Colombia’s Silence Cooks Coke Trafficker

     MANHATTAN (CN) – Facing U.S. lockup until after his 100th birthday, a cocaine trafficker may have gotten the very life sentence that Washington assured Bogotá it would not seek. But only Colombia, and not the 47-year-old drug lord, can complain about that, the Second Circuit ruled on Wednesday.
     Yesid Rios Suarez pleaded guilty early last year to overseeing laboratories near the Venezuelan border that manufactured tens of thousands of kilograms of cocaine for distribution in the United States.
     Prosecutors say that his career spanned nearly two decades, from 1992 until his 2011 arrest in Venezuela.

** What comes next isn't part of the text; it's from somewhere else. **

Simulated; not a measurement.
{"fragment": "SiOH", "formula": "SiHO", "face": "tetragonal MoSi₂(110)", "about": "Part of a network of reactions for the thermal atomic layer deposition of MoSi2 on itself. The slab was cut from the crystal at rev-vdW-DF2's lattice (a = 3.215, c = 7.867 Å), and is 6.8 Å thick, with its lowest 50% of atoms held and Mo and Si outermost. In rev-vdW-DF2 its surface energy is 8% above that of the lowest face that was tried, (112), at chemical potentials midway between those of the film's equilibria with its two neighbouring solids. In rev-vdW-DF2's tests of this slab with Cl, CO and an adatom, a finer k-mesh than the energies' moved an energy of adsorption by up to 0.005 eV (0.2%), a wider cell (where the site was the same) by 0.007 eV (0.3%), and more held layers by 0.04 eV (2.1%), where the percentages are of those energies' mean size. The film is taken to be this form of the crystal, though it may grow in another, or be amorphous.", "method": "Plane-wave PAW DFT. rev-vdW-DF2 made the structures and vibrations, from starts that learned potentials proposed, and r²SCAN+rVV10, optB88-vdW and RPBE are single points on those structures. optB88-vdW is close kin to rev-vdW-DF2, so their agreement shows little, and RPBE has no dispersion, so it binds large fragments too weakly. A star marks what is adsorbed. Each fragment is alone in its cell on a clean face, where a film that grows is crowded and rough. Energies are electronic, with no zero-point energy unless they say so. The slab is Mo28Si56, with its lowest 42 atoms held, in a cell of 1.25 nm² by 22.5 Å, with a dipole correction. Its k-mesh is 2×2 shifted for structures and 3×3 for energies, which are extrapolated from a Gaussian smearing of 0.2 eV. Each energy had a search for lower electronic states. rev-vdW-DF2's also tested for a magnet, and the other methods have spin only where it found one. Free molecules and solids were relaxed in rev-vdW-DF2 too, in cells and meshes of their own, and each method has one cutoff for them and the slab. Atoms count as bonded within 1.22 times the sum of their covalent radii plus 0.1 Å, and hollows of different stacking aren't told apart.", "search": "The learned potential PET-MAD relaxed 40 starts, which were made by docking it at random sites. It then tried 16 changes to the lowest. Another learned potential relaxed 96 more starts. DFT relaxed 3 of the proposed structures.", "known_errors": ["Against 9 binding energies of H, O and small molecules on Ru, Rh and Ir, derived from measurements, the mean absolute error was 0.33 eV (29% of the mean size) in rev-vdW-DF2, 0.49 (43%) in r²SCAN+rVV10, 0.33 (29%) in optB88-vdW and 0.29 (25%) in RPBE. In rev-vdW-DF2, all of them were too strong. RPBE's error is mostly that of NH₃ and two alkanes, which it binds too weakly or not at all. In rev-vdW-DF2, 7 differences between them of over 0.2 eV (0.61 on average) were 25% off, and 100% had the right sign. So rev-vdW-DF2 missed our pass mark (0.2 eV and 25%, with differences under 50% off and 85% right in sign). Trends between faces are barely tested. No measured case had a halogen, a precursor or a large ligand, or was on Mo or a compound.", "A random 75 early fragments were searched again, about three times as hard and from another seed. In rev-vdW-DF2 that found a state over 0.1 eV lower (3% of a mean formation energy) in 6 of them, by at most 0.8 eV. The larger ones among them had had about 50 to 65 starts on PET-MAD, where later ones have 112."], "first_starts_that_became_something_else_on_PET-MAD": {"OH* + Si*": 5}, "formation_energy_eV": {"reaction": "H2O(g) + SiH4(g) → SiOH* + 2.5 H2(g)", "rev-vdW-DF2": -1.37, "r²SCAN+rVV10": -1.41, "optB88-vdW": -1.31, "RPBE": -0.88, "range": "0.53 eV, 43% of their mean size (0.10 eV without RPBE)", "signs": "agree"}, "in_rev-vdW-DF2": {"bonded": "Si to 2 Mo and 2 Si", "bonds_to_the_slab_Å": {"Si3–Si(s)": [2.27, 2.27], "Si3–Mo(s)": [2.76, 2.91]}, "own_bonds_Å": {"O1–H2": 0.97, "O1–Si3": 1.66}, "bader_charge_e": -0.22, "bader_charges_e": {"O1": -1.38, "H2": 0.57, "Si3": 0.59}, "work_function_eV": {"clean": 4.45, "with_it": 4.45}, "d_band_centre_of_the_bonded_atoms_when_clean_eV": -0.11, "largest_move_of_a_slab_atom_Å": 0.23, "wavenumbers_cm-1": "79 97 123 216 279 340 767 873 3698", "poses_and_their_eV_above_it_on_the_structures_mesh": [["Si to 2 Mo and 2 Si", 0.0], ["Si to 2 Mo and 2 Si", 0.18]], "structure_Å": "O1 0.00 0.00 3.33; H2 0.17 0.86 3.76; Si3 -0.01 -0.01 1.67; Si(s) 1.49 -0.18 -0.02; Si(s) -1.45 0.39 -0.02; Mo(s) -0.42 -2.15 -0.03; Mo(s) 0.44 2.30 -0.04"}, "run_times": ["a search for a fragment's poses with the learned potential PET-MAD (87 atoms): 167 s on 16 vCPUs (AMD EPYC).", "relaxations with a learned potential, and not DFT (87 atoms): 16 s on one shared H100.", "rev-vdW-DF2 relaxation of a slab, 4 runs (84 to 87 atoms): 23 to 227 s each on 16 vCPUs (AMD EPYC, Intel Xeon).", "rev-vdW-DF2 single point on a slab, with a search for lower electronic states, 3 runs (84 to 87 atoms): 35 to 324 s each on 16 vCPUs (AMD EPYC, Intel Xeon).", "r²SCAN+rVV10 single point on a slab, with a search for lower electronic states, 2 runs (84 to 87 atoms): 132 to 251 s each on 16 vCPUs (AMD EPYC, Intel Xeon).", "optB88-vdW single point on a slab, with a search for lower electronic states, 2 runs (84 to 87 atoms): 63 to 136 s each on 16 vCPUs (Intel Xeon).", "RPBE single point on a slab, with a search for lower electronic states, 2 runs (84 to 87 atoms): 101 to 568 s each on 16 vCPUs (Intel Xeon).", "rev-vdW-DF2 force constants of an adsorbate by finite differences in the DFT code (87 atoms): 744 s on 16 vCPUs (Intel Xeon)."]}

     Following Suarez’s transfer to Colombia, the United States sought his extradition with a promise to Bogotá, the Colombia capital. “Although the maximum statutory penalty for the charge for which extradition was approved is life imprisonment, the government of the United States assures the government of Colombia that a sentence of life imprisonment will not be sought or imposed,” it said.
     Washington stayed true to the letter, if not the spirit, of its vow.

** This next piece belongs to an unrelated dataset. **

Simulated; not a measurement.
{"formula": "Y4Ga2O9", "space_group": "P2_1/c", "property": "point defect", "of": {"defect": "N on O's site", "site": ["O", "4e", 0.3213, 0.7315, 0.387]}, "method": {"name": "HSE06 supercell at one k-point, with the atoms held where r²SCAN left them after a search in PBEsol, and corrected for its size", "program": "VASP 6.6.1, with our DFT code for the band gap and the permittivities, and pydefect 0.10.1 for the correction"}, "notes": ["Only the nearest neighbours are listed, so longer bonds may be left out.", "The remaining notes are on the crystal's structure and ground state.", "The gap in r²SCAN is typically 20 to 30% too narrow, by our tests."], "caution": "Some of these results are doubtful; see the notes after them.", "values": {"host_band_gap_eV": 5.34, "stable_charges": null, "transition_levels": [{"charges": "+3/+2", "above_valence_band_eV": 1.05, "below_conduction_band_eV": 4.28}, {"charges": "+2/0", "above_valence_band_eV": null, "below_conduction_band_eV": null}, {"charges": "0/-1", "above_valence_band_eV": 2.19, "below_conduction_band_eV": 3.15}]}, "structure": {"cell": {"a": 7.359, "b": 10.535, "c": 11.307, "beta": 107.87}, "sites": [["Y", "4e", 0.0841, 0.115, 0.4095], ["Y", "4e", 0.236, 0.6183, 0.7201], ["Y", "4e", 0.2741, 0.1001, 0.7995], ["Y", "4e", 0.4079, 0.6309, 0.058], ["Ga", "4e", 0.0851, 0.6729, 0.3914], ["Ga", "4e", 0.4463, 0.1678, 0.1209], ["O", "4e", 0.0251, 0.5149, 0.3266], ["O", "4e", 0.0351, 0.2345, 0.7478], ["O", "4e", 0.1179, 0.7393, 0.5455], ["O", "4e", 0.1882, 0.0058, 0.6052], ["O", "4e", 0.3136, 0.2356, 0.9719], ["O", "4e", 0.3213, 0.7315, 0.387], ["O", "4e", 0.3342, 0.0009, 0.3915], ["O", "4e", 0.4333, -0.0018, 0.141], ["O", "4e", 0.4783, 0.2467, 0.7688]], "relaxed_in": "r²SCAN", "starting_structure": "a calculated one from the Materials Project"}, "ground_state": {"method": "r²SCAN", "program": "our DFT code", "energy_above_hull_meV_per_atom": 29, "magnetic_order": "none"}, "notes_on_the_results": {"notes": ["Charges from +3 to −1 were calculated, in a supercell of 120 atoms whose images lie 11.4 Å apart. There, at one mean-value k-point, away from Γ, VASP relaxed 19 defect structures with PBEsol, and then, with r²SCAN, the best at each charge that the defect held. A relaxation stops, often at its first step in the second functional, once it is predicted to gain under 4 meV more in the first or 8 meV in the second, and that gain is counted. One that runs out of steps may have up to 50 meV left. The size correction (after Kumagai and Oba) uses a static permittivity of 12.8 to 14.7 by axis. Of three sites it is on the one that is lowest at a charge of −1, by 0.01 and 0.45 eV in PBEsol. Its other charges were started only there, and on another site its levels may differ. Of the nine sites that O has, only three were calculated.", "VASP then ran HSE06 on five of the defect's structures and on the perfect cell, with the atoms held. Those are the states that were stable in r²SCAN or might become so, and the hybrid hasn't tested any other charge. The valence-band top is the perfect cell's highest level, moved by r²SCAN's step from its k-point to the true top, and the gap of 5.3 eV is HSE06's by our DFT code.", "The study in r²SCAN has these doubts. The closed shell at a charge of +1 came out unstable beside a stable open one, from whose structure it wasn't started. So a lower form or spin of it may have been missed, and its energy and levels aren't settled. The hybrid ran only on its structures, so a level beside a charge of +1 isn't settled here either.", "As the Fermi level rises through the gap, the defect's charge seems to go from +3 to +2, then 0, then −1. (+3/+2) lies 1.05 eV above the valence-band top and 4.28 eV below the conduction-band bottom. (+2/0) isn't settled, and came out 1.78 eV above the valence-band top and 3.55 eV below the conduction-band bottom. It takes more than one electron at once (negative U), and there the charge +1 lies 0.25 eV higher. (0/−1) lies 2.19 eV above the valence-band top and 3.15 eV below the conduction-band bottom.", "Counting from the valence-band top, the study from r²SCAN's energies, in the same gap, has (+3/+2) at 1.09 eV; (+2/0) at 1.69 eV; (0/−1) at 2.25 eV. Not all of that study's levels are settled.", "At a charge of −1, it has 2 Ga at 1.83 Å and 2 Y at 2.28 to 2.32 Å, where O had 2 Ga at 1.86 Å and 2 Y at 2.34 to 2.39 Å. At a charge of 0, with one unpaired electron and 69% of the atoms' spin on one N, it has 2 Ga at 1.87 Å and 2 Y at 2.42 to 2.53 Å, where O had 2 Ga at 1.86 Å and 2 Y at 2.34 to 2.39 Å. At a charge of +2, with one unpaired electron and 86% of the atoms' spin on one N and one O, it has 1 O at 1.35 Å and 2 Ga at 1.98 to 2.04 Å, where O had 2 Ga at 1.86 Å and 2 Y at 2.34 to 2.39 Å (of which 2 Y are now 3.05 Å away), and lies 0.8 Å off the site, and one Ga atom has moved 1.4 Å off its site. At a charge of +3, it has 1 O at 1.31 Å, where O had 2 Ga at 1.86 Å and 2 Y at 2.34 to 2.39 Å (of which 2 Y are now 2.62 to 2.89 Å away and 2 Ga are now 2.12 to 2.66 Å away), and lies 0.8 Å off the site, and one Ga atom has moved 1.5 Å off its site.", "HSE06 often makes so wide a gap too narrow, by a few tenths of an eV or, in the widest, by over 2 eV, so levels may lie further from one edge or both than is given, and one just inside the true gap may be missed."], "on_the_method": {"known_error": "Only two deep acceptors' levels were checked, which were 0.06 and 0.13 eV deeper than measured."}}, "run_times": {"this_property": ["Our DFT code, r²SCAN single point (60 atoms, 12 k-points): 13 s on 16 vCPUs (Intel Xeon).", "Our DFT code, HSE06 single point with band energies (60 atoms, 6 k-points, bands at 1 k-point): 2.7 min on 32 vCPUs (Intel Xeon).", "Our DFT code, r²SCAN single point with band energies (60 atoms, 24 k-points, bands at 4 k-points): 22 s on 16 vCPUs (Intel Xeon).", "Our DFT code, r²SCAN DFPT Γ-point phonons, permittivity and Born charges with their ground state (60 atoms, 12 k-points, further k-points of its own for the field's response): 8.4 min on 16 vCPUs (Intel Xeon).", "pydefect, finite-size charge corrections, 24 runs: 2 to 4 s each on 4 vCPUs (AMD EPYC), summing to 62 s.", "Its runs, timed or not, include those on the perfect crystal, and the semilocal search for the defect's structures."]}}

     Months after his guilty plea, Rios Suarez was 46 years old when he received a sentence that he believed was off the table.

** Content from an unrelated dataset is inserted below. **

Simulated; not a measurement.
{"formula": "Zr5FeSb2", "space_group": "I4/mcm", "property": "orbital make-up of the electronic states", "method": {"name": "r²SCAN, with Löwdin's projections of the states", "program": "our DFT code", "known_error": "In our tests on 61 crystals, our DFT code and VASP agreed within 0.05 eV on a centre and 1 point on a share nine times in ten, but another choice of orbitals often changes a share by 10 to 60% of itself, and typically moves a centre by 0.1 eV, or by 0.3 for an early metal's d and 0.7 for a metal's p."}, "notes": ["Our DFT code projects the states on free atoms' orbitals, made orthogonal by Löwdin's method, and our own script averages over energy, so counts and shares are approximate.", "A shell's centre is the mean energy of the middle 80% of its filled states, over all its element's atoms, and its marks are the means around their 10% and 90% points. Its count includes its share of the bonds, so a formally empty shell has one too.", "Energies are from the Fermi level, and states are counted down to −12 eV, or −17 for Zr 4d, Sb 5s and Sb 5p. A shell may have gaps between its marks, so its centre is a mean and needn't be a level. Weight in a distant band can pull a mark far out, and the centre too.", "Densities of states are of both spins, and are converged to about 5%, except beside narrow peaks and in dips. Those at the Fermi level are averaged over about 0.1 eV, so beside a steep edge they take in its tail.", "The rest of the states lies in shells that aren't named, such as most elements' outer s, or in no orbital, as between the atoms. Most metals' empty p shells aren't projected on, so their neighbours' counts and shares take in part of that weight.", "These states are calculated without spin–orbit coupling, which would split Sb 5p.", "The remaining notes are on the crystal's structure and ground state.", "r²SCAN puts the magnetic metals Cr, Fe and Co too low in energy beside many of their compounds, so one that has been made can seem unstable, most of all where that element is among its competing phases.", "r²SCAN can give a metal moments that are too large, or that the real one lacks, and can choose the wrong order."], "structure": {"cell": {"a": 11.107, "c": 5.522}, "sites": [["Zr", "4b", 0, 0.5, 0.25], ["Zr", "16k", 0.0747, 0.2076, 0], ["Fe", "4a", 0, 0, 0.25], ["Sb", "8h", 0.1633, 0.6633, 0]], "relaxed_in": "r²SCAN", "starting_structure": "a guess, made by putting other elements into a structure that a learned potential had relaxed, and scaling its cell"}, "values": {"filled_shells": {"Zr 4d": {"electrons_per_atom": 3.2, "centre_eV": -1.67, "lower_mark_eV": -4.6, "upper_mark_eV": -0.3}, "Fe 3d": {"electrons_per_atom": 6.6, "centre_eV": -2.72, "lower_mark_eV": -3.8, "upper_mark_eV": -0.8}, "Sb 5s": {"electrons_per_atom": 1.5, "centre_eV": -10.22, "lower_mark_eV": -10.8, "upper_mark_eV": -8.3}, "Sb 5p": {"electrons_per_atom": 3.7, "centre_eV": -3.61, "lower_mark_eV": -5.0, "upper_mark_eV": -1.9}}, "states_at_the_fermi_level_per_eV_per_atom": 0.81, "mean_states_per_eV_per_atom_in_ranges_from_the_fermi_level": {"−1.5 to 0 eV": 1.05, "−0.3 to 0 eV": 0.99, "0 to 0.3 eV": 0.68, "0 to 1.5 eV": 0.78}, "shares_at_the_fermi_level_percent": {"Zr 4d": 76, "Fe 3d": 11, "Sb 5p": 3, "the rest": 10}, "states_at_the_fermi_level_per_eV_per_atom_of_its_element": {"Zr 4d": 0.98, "Fe 3d": 0.7, "Sb 5s": 0.011, "Sb 5p": 0.11}}, "ground_state": {"method": "r²SCAN", "program": "our DFT code", "energy_above_hull_meV_per_atom": 25, "magnetic_order": "ferromagnetic"}, "notes_on_the_results": {"notes": ["Within 1.5 eV of the Fermi level the density of states, per eV and atom and averaged over about 0.1 eV, is highest (1.33) at −0.75 eV. It stays above half of that from −1.73 to +0.13 eV, which reaches beyond those 1.5 eV. Within 1.5 eV of the Fermi level it is lowest (0.58) at +1.35 eV."]}, "run_times": {"this_property": ["Our DFT code, r²SCAN single point with density of states (16 atoms, 7×7×7 k-mesh, 13×13×13 k-mesh for the density of states, spin-polarised): 2.4 min on 16 vCPUs (AMD EPYC)."]}}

     U.S. District Judge Katherine Forrest acknowledged she imposed what was “effectively a life sentence” in condemning Rios Suarez to spend 54 years in prison and pay a $1 million fine, at a hearing in June 2014.
     A three-judge panel of the Second Circuit upheld the sentence on Wednesday
     “Suarez would only have prudential standing to raise the claim that his sentence violated the terms of his extradition if the Government of Colombia first makes an official protest,” U.S. District Judge Barrington Parker wrote for the panel.
     Judge Richard Wesley joined the eight-page opinion.
     In a concurring opinion, Judge Amalya Kearse added that she agreed with his colleagues “on the ground that the diplomatic agreement” leading to the extradition “should be read in accordance with the language to which the United States and Colombia agreed.”
     Colombia’s embassy in Washington did not immediately respond to a request for comment.
     Suarez’s attorney John Meringolo said in a phone interview that he contacted the Colombian consulate and planned to request Supreme Court certiorari.